We start by creating a simple channel and the two methods that will hold on to each of the two ends of the channel (writer and reader). The Run method is invoked and returns a set of 100 Tasks which we’ll wait for and upon completion, notify the read end with a call to Complete().

Using Parallel.For @ 4

Next we’ll set up Parallel.For with a MaxDegreeOfParallelism of 4:

// Using Parallel.For with concurrency of 4
await InstrumentedRun("Parallel.For @ 4", () => {
  Parallel.For(0, 100,
    new ParallelOptions { MaxDegreeOfParallelism = 4 },
    index => {
      Thread.Sleep(workload[index].Delay); // ⭐️ Simulate work
    }
  );

  return Task.CompletedTask;
});

Note that Parallel.For does not support async/await so we simply use Thread.Sleep here to suspend the current thread for the configured delay.

Using Parallel.ForEachAsync @ 4

Next, we’ll use an async version with Parallel.ForEachAsync:

// Using Parallel.ForEachAsync with concurrency of 4
await InstrumentedRun("Parallel.ForEachAsync @ 4", async () =>
  await Parallel.ForEachAsync(workload,
    new ParallelOptions { MaxDegreeOfParallelism = 4 },
    async (item, cancel) => {
      await Task.Delay(item.Delay, cancel); // ⭐️ Simulate work
    }
  )
);

Using Parallel.ForEachAsync @ 40

Then we’ll try with the parallelism set to 40:

// Using Parallel.ForEachAsync with concurrency of 40
await InstrumentedRun("Parallel.ForEachAsync @ 40", async () =>
  await Parallel.ForEachAsync(workload,
    new ParallelOptions { MaxDegreeOfParallelism = 40 },
    async (item, cancel) => {
      await Task.Delay(item.Delay, cancel); // ⭐️ Simulate work
    }
  )
);

Using Parallel.ForEachAsync with Defaults

And finally, we’ll try with the defaults:

// Using Parallel.ForEachAsync with concurrency unset
await InstrumentedRun("Parallel.ForEachAsync (Default)", async () =>
  await Parallel.ForEachAsync(workload, async (item, cancel) => {
    await Task.Delay(item.Delay, cancel); // ⭐️ Simulate work
  })
);

Let’s take a look at the results and analysis:


Results

Each run will be a bit different since the initialization of the workload is random. Here’s the output from one run:

Perf

Is this what you expected?

If not, then you may want to consider whether TPL or STC is the better concurrency paradigm to use if you’re after raw performance (unless you really know how to tune your MaxDegreeOfParallelism).

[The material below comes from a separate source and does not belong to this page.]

Simulation summary

Si(001)-2×1 surface without adsorbates, band of the rock of GeH3 bonded to Ge (2 modes per cell) at the reacting site after the step GeH4(g) → GeH3* + H* (at neighbouring atoms of two dimers in one row (bare Ge and bare Ge)), cell covering 2.4 square nanometres by PBEsol (remark: the product may have lower forms) → intensity-weighted average harmonic wavenumber 442 1/cm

The STC implementation is almost 12x faster than the TPL implementation at 4 degrees of parallelism. Of course, intuitively, this makes sense: since only 4 tasks can be executing at once with MaxDegreeOfParallelism set to 4, any I/O in the task will cause queuing of the remaining 96 tasks. On the other hand, the STC implementation immediately executes the full workload until each task hits I/O.

Even at 40 degrees of parallelism, the TPL implementation is necessarily slower than the STC implementation. Since we have a total of 100 tasks to process, it means that after the first 40 enter a wait state, the remaining 60 are going to be queued. The STC implementation effectively executes all 100 tasks until they reach a waiting state.

What may be a bit surprising is the thread count: it never rises above 19. As the name “Task Parallel Library” suggests, it is in fact processing tasks using the process thread pool and even if we set the MaxDegreeOfParallelism to 40, the process does not spawn the corresponding number of threads. In other words, it’s a concurrent-parallel hybrid.

Concurrent Understanding the difference between concurrent, parallel, and hybrid. Diagram via OpenClassrooms.com

(It’s worth running this code yourself and switching the order of the Channel case to the last one and see how that affects the thread count).


Caveats and Conclusion

One important caveat here is that the STC approach effectively runs everything. This means that it can be unsuitable for cases where the upstream system (an API or database) cannot handle the volume from a sudden burst of requests or there is a request quota or contention for some resource (e.g. write lock in the DB). In such cases, TPL may be a suitable way to implement a sort of “throttled” concurrent request processing.

Another factor to consider is synchronized access. The beauty of the STC approach is that it effectively serializes the data flow and it is possible to handle the output in the Receive loop as if it were single-threaded (because it is). I think that this simplifies the programming model (perhaps also easier to debug) and writing to synchronized state in the TPL case would probably introduce additional costs, especially as parallelism increases.

A throttled STC implementation is also possible by introducing two serial Channels so if there is some portion of the workload that should be throttled, it is possible to execute the non-throttled part of the workload immediately as fast as possible and then control the flow of the throttled part of the workload.

The conclusion is that if your workload is using Task Parallel Library, it’s important to understand the correct tuning of the MaxDegreeOfParallelism to achieve the target throttling behavior. Not explicitly setting the parallelism seems the worst of both worlds since you’re not explicitly throttling the workload but at the same time, constraining the throughput. In cases where there’s no throttling involved nor desired, using System.Threading.Channels would seemingly be a better choice providing both better performance and perhaps an easier, sans-synchronization programming model.

The full sample code is available here: https://gist.github.com/CharlieDigital/51e7457a01c5ade7c172771bdaf82e1c

If you’d like to learn more about .NET Channels, check out my other article on Concurrent Processing in .NET 6 with System.Threading.Channels (Bonus: Interval Trees).

If you’d like to explore other options for building concurrent/parallel systems in .NET, check out:

  • ZeroMQ: socket abstraction for building distributed, multi-node clusters
  • DotMP: a .NET implementation of OpenMP

Special Note

AliveDevil pointed out in the gist that the performance of the Parallel.ForEachAsync @ 40 actually beats the STC implementation when using the following build:

dotnet publish -c Release --self-contained \
  -p:PublishNativeAot=true \
  -p:PublishSingleFile=true \
  -p:PublishTrimmed=true

My initial thought is that the native AOT compilation may be introducing some optimization into the task/thread scheduling to improve the performance of the TPL case.

However, it turns out that the PublishTrimmed flag penalizes the STC implementation (possibly causing the allocation cost of the Channel to increase or introducing undesirable lock behavior on the underlying ConcurrentQueue?).